The personal consumption/housing share of the economy stood so high largely because personal consumption in the fourth quarter increased at a 4.60 percent annualized rate. That was the fastest since the first quarter of 2006, and much stronger than in the second and third quarters, when growth advanced by 4.51 percent and 4.88 percent, respectively. So why did the expansion of the consumption-heavy overall economy weaken in the fourth quarter?
Look for much of the answer in America’s trade accounts. Between the second and third quarter, as I’ve described, the nation’s after-inflation trade deficit surged from an annualized $431.4 billion to $471.5 billion – the worst since the third quarter of 2010. And this deterioration occurred despite the crash in oil prices, which greatly reduced the nation’s oil import bill and therefore prevented the trade gap from getting much wider.

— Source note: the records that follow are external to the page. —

Relaxed structures: Im-3m Nb(100) on P4/nmm SnO(001)

5 cells of Nb(100) on 4 of SnO(001), with [012] along [100]; the film is strained by +3.1% and +3.1% in the plane and −3.2% along its normal. The learned potential PET-MAD placed the film on the substrate, for up to three pairs of terminations. DFT then relaxed up to 6 Å on each side of the interface, with the rest of the substrate held and the rest of the film rigid, and the same atoms of each slab alone.

The interface (Nb35O40Sn40), relaxed in r2SCAN+rVV10:
115
Lattice="7.5945 0 0 0 7.5945 0 0 0 48" pbc="T T F"
Sn 3.792 1.901 7.234
Sn 7.59 1.901 7.234
Sn 3.792 5.698 7.234
Sn 7.59 5.698 7.234
O 3.792 0.004 8.396
O 7.589 0.004 8.396
O 1.893 1.902 8.397
O 5.69 1.902 8.397
O 3.792 3.801 8.396
O 7.589 3.801 8.396
O 1.893 5.699 8.397
O 5.69 5.699 8.397
Sn 1.894 0.003 9.549
Sn 5.692 0.003 9.549
Sn 1.894 3.801 9.549
Sn 5.692 3.801 9.549
Sn 0 1.899 12.14
Sn 3.797 1.899 12.14
Sn 0 5.696 12.14
Sn 3.797 5.696 12.14
O 0 0 13.292
O 3.797 0 13.292
O 1.899 1.899 13.292
O 5.696 1.899 13.292
O 0 3.797 13.292
O 3.797 3.797 13.292
O 1.899 5.696 13.292
O 5.696 5.696 13.292
Sn 1.899 0 14.444
Sn 5.696 0 14.444
Sn 1.899 3.797 14.444
Sn 5.696 3.797 14.444
Sn 0 1.899 16.911
Sn 3.797 1.899 16.911
Sn 0 5.696 16.911
Sn 3.797 5.696 16.911
O 0 0 18.062
O 3.797 0 18.062
O 1.899 1.899 18.062
O 5.696 1.899 18.062
O 0 3.797 18.062
O 3.797 3.797 18.062
O 1.899 5.696 18.062
O 5.696 5.696 18.062
Sn 1.899 0 19.214
Sn 5.696 0 19.214
Sn 1.899 3.797 19.214
Sn 5.696 3.797 19.214
Sn 0 1.899 21.681
Sn 3.797 1.899 21.681
Sn 0 5.696 21.681
Sn 3.797 5.696 21.681
O 0 0 22.833
O 3.797 0 22.833
O 1.899 1.899 22.833
O 5.696 1.899 22.833
O 0 3.797 22.833
O 3.797 3.797 22.833
O 1.899 5.696 22.833
O 5.696 5.696 22.833
Sn 1.899 0 23.985
Sn 5.696 0 23.985
Sn 1.899 3.797 23.985
Sn 5.696 3.797 23.985
Sn 7.581 5.692 26.445
Sn 3.786 1.884 26.533
Sn 7.579 1.883 26.48
Sn 3.784 5.695 26.482
O 7.528 3.789 27.587
O 1.885 5.634 27.598
O 5.684 5.742 27.594
O 0.044 7.584 27.602
O 5.69 1.81 27.677
O 1.879 1.969 27.659
O 3.86 3.796 27.667
O 3.704 7.581 27.673
Sn 5.769 0.008 28.807
Sn 1.809 3.768 28.778
Sn 5.669 3.871 28.782
Sn 1.904 7.503 28.804
Nb 6.683 3.742 31.401
Nb 1.818 4.815 31.39
Nb 5.634 6.481 31.388
Nb 0.772 7.562 31.389
Nb 3.697 1.805 31.54
Nb 6.031 1.142 32.874
Nb 1.428 2.538 32.874
Nb 4.418 4.136 32.869
Nb 3.029 7.122 32.877
Nb 7.527 5.642 33.096
Nb 0.689 0.363 34.529
Nb 3.722 1.824 34.485
Nb 6.759 3.302 34.514
Nb 2.264 4.868 34.511
Nb 5.201 6.393 34.526
Nb 6.001 1.066 36.087
Nb 1.444 2.585 36.087
Nb 4.482 4.104 36.087
Nb 7.52 5.623 36.087
Nb 2.963 7.141 36.087
Nb 0.687 0.308 37.696
Nb 3.725 1.827 37.696
Nb 6.762 3.346 37.696
Nb 2.206 4.865 37.696
Nb 5.243 6.384 37.696
Nb 6 1.065 39.33
Nb 1.443 2.584 39.33
Nb 4.481 4.103 39.33
Nb 7.519 5.621 39.33
Nb 2.962 7.14 39.33
Nb 0.682 0.3 40.717
Nb 3.72 1.819 40.717
Nb 6.758 3.338 40.717
Nb 2.201 4.857 40.717
Nb 5.239 6.376 40.717

The strained slab of Im-3m Nb(100) alone (Nb35), relaxed in r2SCAN+rVV10:
35
Lattice="7.5945 0 0 0 7.5945 0 0 0 22.4" pbc="T T F"
Nb 0.668 0.304 6.636
Nb 3.706 1.823 6.636
Nb 6.744 3.342 6.636
Nb 2.187 4.861 6.636
Nb 5.226 6.38 6.636
Nb 5.985 1.064 7.999
Nb 1.428 2.583 7.999
Nb 4.466 4.101 7.999
Nb 7.504 5.62 7.999
Nb 2.947 7.139 7.999
Nb 0.67 0.305 9.622
Nb 3.707 1.824 9.621
Nb 6.745 3.342 9.622
Nb 2.188 4.862 9.621
Nb 5.226 6.38 9.622
Nb 5.987 1.065 11.197
Nb 1.43 2.584 11.197
Nb 4.468 4.103 11.197
Nb 7.505 5.622 11.197
Nb 2.949 7.141 11.197
Nb 0.672 0.308 12.806
Nb 3.71 1.827 12.806
Nb 6.748 3.345 12.806
Nb 2.191 4.864 12.806
Nb 5.229 6.383 12.806
Nb 5.986 1.064 14.44
Nb 1.429 2.583 14.44
Nb 4.467 4.102 14.44
Nb 7.504 5.621 14.44
Nb 2.948 7.14 14.44
Nb 0.668 0.3 15.827
Nb 3.706 1.819 15.827
Nb 6.744 3.338 15.827
Nb 2.187 4.856 15.827
Nb 5.225 6.375 15.827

But here’s where cheap oil becomes a double-, and even triple-edged, sword. The United States of course has now become a major producer, thanks largely to the fracking revolution. And as I’ve pointed out previously, this development makes the American economy vulnerable on two fronts. First, less oil consumption now increasingly means less consumption of something produced domestically, not abroad. So that per se reduces growth. Second, as widely reported, when energy prices fall enough, producers start both closing down production facilities and cutting capital spending on exploration and new facilities. Both translate into less domestic output and less growth.
As a result, the trade deficit’s growth – which has occurred cumulatively since the current U.S. economic recovery technically began in mid-2009 – shows us that even as the nation has been consuming less increasingly domestically produced oil, it keeps consuming more foreign-made goods and services. These imports subtract from growth – and deserve major blame for the disappointing (so far) fourth quarter performance.
Indeed, the official data show that the growth of the trade deficit cut that 2.62 percent fourth quarter annualized real growth by 1.02 percentage points – i.e., by nearly 39 percent! In the third quarter, the deficit’s nice improvement (entirely due to oil – and then some) boosted the 4.88 percent annualized real growth by 0.78 percentage points – i.e., by just under 16 percent. For some reason, less attention has been paid to the full-year 2014 growth figures also reported Friday by the government, but they were shaped by the same trend.
And there’s every reason to think that trade will keep undermining America’s underwhelming recovery and preventing the nation from reaping the maximum benefits of the energy revolution. For President Obama is pursuing the same types of trade deals that have considerably boosted the deficit, and cut the U.S. growth rate, for decades. Whether he gets his way, or whether Congress checks these economically perverse ambitions, will go far toward determining how quickly, if ever, the economy truly heals from the financial crisis.